When working on Business Improvement Deployments with larger clients we are almost always asked “Should our Business Improvement team have a centralised or a decentralised structure?”
The answer is “it depends”. First lets take a look at what we mean by the two structures.
Centralised Structure
A centralised structure is typically where the Business Improvement coaches are based in a central location. This is usually corporate based (in practice, often head office). The concept is the central Business Improvement team have a hopper of projects that are ready to be worked on as and when resources become available. The business Improvement Coaches report through to a Business Improvement Manager, that is part of the Executive Management Team. This provides the link to business leadership and the business strategy.
Decentralised Structure
In a decentralised structure the Business Improvement Coaches are based at various locations in the business. Usually they will report to a Production or Line Manager and takes direction from them. The dispersal of the BI Coaches mean that a large Centralised Business Improvement Team no longer exists although there is usually a small central team to support training and other activities that are common across the company.
The Good and Bad of each approach
First up the centralised approach:
Having a team of central BI Coaches allows the business to pool resources and use those resources on the best projects to deliver high value for the business.

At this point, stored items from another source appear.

PBE gives the (111) face-centered cubic Co surface (film 6.1 angstroms in thickness) an E_vac − E_F of 5.04 eV. In experiments on Co (fcc, Fm-3m), the work function is 5 eV.
r²SCAN gives the (001) epsilon-FeSi-type NiSi surface (film 4.5 angstroms in thickness) an E_vac − E_F of 4.80 eV. When NiSi (Pnma) is measured, the work function is 4.84 eV (approximate value).
PBEsol predicts that the (100) surface of tetragonal BaNi2As2 (space group I4/mmm) (8.3 Å film) has an E_vac − E_F of 3.76 eV.
PBE gives the (110) surface of NbRu2Al (space group P4/mmm) (8.7 Å film) an E_vac − E_F of 4.55 eV.
PBE gives the (11-20) face of tantalum molybdenum nitride TaMoN₂ (space group P3m1) (film 4.6 angstroms in thickness) an E_vac − E_F of 3.25 eV.
LDA gives the (100) AsBaCu₂P surface (space group I4mm) (film 4.1 angstroms in thickness) an E_vac − E_F of 4.76 eV.
PBE predicts that the (100) face of strontium copper antimonide SrCu₂Sb₂ (space group P4/nmm) (film 6.9 angstroms in thickness) has an E_vac − E_F of 4.08 eV.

This could result in all the coaches working on projects in a single business unit or they could be dispersed across the business units. Due to the coaches being centrally based, project progress is easier to track and manage progress enabling corrective action and help to be available if a project is moving off track.

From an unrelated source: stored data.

Simulation summary

Mg3PN3 (P6_3/mmc), at 6 GPa / SCAN / average volume per atom 12.2 Å³/atom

Simulation summary

Formula	Space group	Case	Functional	Remark	Elastic stiffness c12 [GPa]	Elastic stiffness c13 [GPa]	Elastic stiffness c33 [GPa]	Elastic stiffness c44 [GPa]	Largest local spin magnetic moment μ$_{spin}$ [Bohr magnetons]	Polycrystalline Poisson's ratio ν (Hill average)
FeV$_2$	I4/mmm, #139	-	r²SCAN	doubtful	87.97	97.50	300.8	103.9	2.044	0.248
AlGaMn$_2$	P4/mmm, #123	-	GGA-PBEsol	-	166.1	148.8	232.8	97.43	1.840	0.367
Co$_2$NbPt	P4/mmm, #123	in the unit cell of VCo$_2$Pt	r²SCAN	-	286.3	221.7	428.6	199.3	0.726	0.277
MnSe	P6$_3$/mmc, #194	-	GGA-PBEsol	not the ground state	36.20	25.76	82.38	39.18	3.544	0.229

Formula & Symmetry & Case & Theory & Remark & Theoretical band gap [eV] \\
\hline
MgSm₂SiO₆ & P2₁/c, no. 14 & - & HSE & 4f levels left out & 6.37 \\
Cd₃Ba₂O₅ & C2/m, no. 12 & - & HSE & - & 1.79 \\
TaBaRbO₄ & P4/nmm, no. 129 & - & HSE & - & 3.59 \\
Nb₄C₅ & Pm, no. 6 & no spin & r²SCAN & - & 0.00 \\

Calculated properties

1. MgScZnIn in F-43m, (110) surface, 21.6 Å film: rMS-RPBEl (remark: doubtful: it includes the strain energy of another functional's geometry) surface energy γ 0.84 J/m²
2. orthorhombic SrMg2O3 in Immm, (010) face, d_slab = 6.2 Å: PBEsol+D3 (remark: doubtful: it includes the strain energy of another functional's geometry) surface energy γ 1.43 J/m²
3. hexagonal AlB2 in P6/mmm, (10-11) face, d_slab = 6.1 Å: r2SCAN+D3(BJ)-ATM surface energy γ 1.97 J/m²
4. Ti2SnN in P63/mmc, (11-20) surface, 7.8 Å film: HSE03 (remark: doubtful: it includes the strain energy of another functional's geometry) surface energy γ 1.51 J/m²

Simulation summary

Within r2SCAN, the (001) surface of triclinic Ba$_{12}$Zn$_{11}$PdZr$_{2}$S$_{28}$ [P1] (remark: may be polar) is found to have a surface energy per unit area of 0.58 J m-2.
Within r2SCAN, monoclinic ordered IrSn$_{2}$Ge$_{0.5}$Si$_{0.5}$ [P2$_{1}$] is found to have a shear modulus μ of 48 GPa and an E-modulus of 123 GPa.
Ti2Co3Si [P63/mmc] was studied in PBEsol, where its calculated density equals 6.98 g/cm3, its ΔE vs. competing phases equals -46 meV per atom and its total DOS at the Fermi energy equals 0.96 per eV per atom.
Within RPBE, the (011) surface of monoclinic MoO2 [P21/c] is found to have an E$_{ads}$(H) from RPBE of -0.63 eV.
Cd(SH)Cl [P63mc] was studied in r2SCAN+rVV10, where its electron density-of-states effective mass equals 0.33 m0, its DOS effective mass m$_{d}$* for holes equals 4.66 m0, its minimum interband spacing to the next-higher band over near-edge electron states equals 1.20 eV, its lightest principal electron mass equals 0.31 m0, its heaviest principal electron mass equals 0.39 m0 and its magnitude of the exchange splitting of the conduction band edge equals 0.00 eV.
tetragonal lead titanate [P4mm] was studied in HSE06, where its calculated band gap equals 2.92 eV.
Within HSE06, rhombohedral BaSrCaTeO$_{6}$ [R3] is found to have a net spin moment of 0.00 μB/atom.
rock-salt germanium monosulfide [Fm-3m] was studied in r2SCAN, where its calculated band gap equals 0.00 eV. In the lab, GeS (Pnma) shows a band gap of 1.7 eV (approximate value).
orthorhombic Ba$_{8}$Hf$_{8}$O$_{23}$(O$_{2}$) [Pmmm] was studied in HSE06, where its calculated band gap equals 4.89 eV.
normal spinel iron orthotitanate was studied in HSE06, where its maximum local magnetic moment equals 3.47 μ_B, its spontaneous magnetization equals 0.00 T and its energy change from FM to the most stable non-FM ordering equals -2 meV per magnetic atom. In the lab, Fe2TiO4 (Fd-3m) shows a saturation moment per atom of 0.029 μB (ulvöspinel, in a saturating field, approximate; weak net moment of a nominal antiferromagnet). In the lab, Fe2TiO4 (phase not stated) shows an ordered moment of 4.2 μB (for Fe, 4.2 K).
Within r2SCAN, the (001) surface of SiAs2 [Pnma] is found to have a surface energy per unit area of 0.05 J m-2.
rhombohedral gallium molybdate [R-3] was studied in r2SCAN+U, where its shear modulus μ equals 20 GPa and its E-modulus equals 48 GPa.
Within r2SCAN, NaBaSr4GeSe5 [Amm2] is found to have a calculated density of 4.33 g/cm3, a ΔE vs. competing phases of 54 meV per atom and a cohesive energy of 4.20 eV atom⁻¹.
monoclinic V$_{2}$O$_{5}$·3H$_{2}$O [C2] was studied in HSE06, where its calculated smallest valence-to-conduction band separation at the same k-point equals 3.33 eV.
orthorhombic tungsten ditelluride was studied in r2SCAN+rVV10, where its E$_{f}$ equals -0.12 eV atom⁻¹. In the lab, it shows a formation enthalpy of -38 kJ/mol (single crystal, 298.15 K, fluorine combustion calorimetry).
Within PBEsol, the (331) surface of L21 Fe$_{2}$TiSi (no spin) is found to have a surface energy per unit area of 3.27 J m-2.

One of the goals of a successful deployment is to get Business Units to ‘pull’ the services from the centralised BI team. Think of an internal team of consultants that will tackle a business problem when requested. Unfortunately in practise this is a difficult state to get to. We have found if the BI coaches are not at the Business Units and seen at the Business Units then the Business Units will not request (or pull) the services of the BI team.
Benefits:
Easier to ensure Coaches work on the important business wide projects.
Easier to manage the Coaches workload.
Easier to up skill coaches with training etc.
Downside:
Business Units need to be ‘encouraged’ to use the centralised team
Reaction time to get a project up and running is slower
Harder to get senior management engagement in Business Improvement
A Solid Project Pipeline is required
The Decentralised Approach:
With the decentralised Approach the Business units tend to be happier with the Business Improvement Coaches under the Business Units direct control. The coaches are on hand immediately to deal with any problems that need to be addressed.
Benefits:
Quicker to react to issues as they arise
Business Units feel more in control of what the Business improvement Coaches are working on. As a result Business Units are much more positive towards the BI efforts.
Downside:
Business Improvement Coaches tend to be ‘drawn into’ administrative duties. We have often seen BI coaches placed in charge of departmental KPI’s instead of adding value by running designated BI projects.
Business Improvement Projects become Business Unit focused rather than working on projects that are the best for the business.
Whats the best approach then?
Like we said at the beginning of this post, it’s a case of ‘it depends’.
We have found that the centralised approach is the better approach, however it requires;
Strong leadership to ensure that operations are using the BI Coaches.
A full Project Pipeline of important Projects that will deliver real value for the business.
Regular frequent promotion of the BI team services to operational areas of the business
While we prefer starting deployment with the centralised approach, we are pragmatists and understand that some organisations operate with the decentralised approach. We have worked with many companies using the decentralised approach successfully, in fact some of the most successful deployments we have been involved with have been decentralised.
We usually propose that a deployment starts out centralised and then move to a decentralised structure as the Business Improvement journey matures.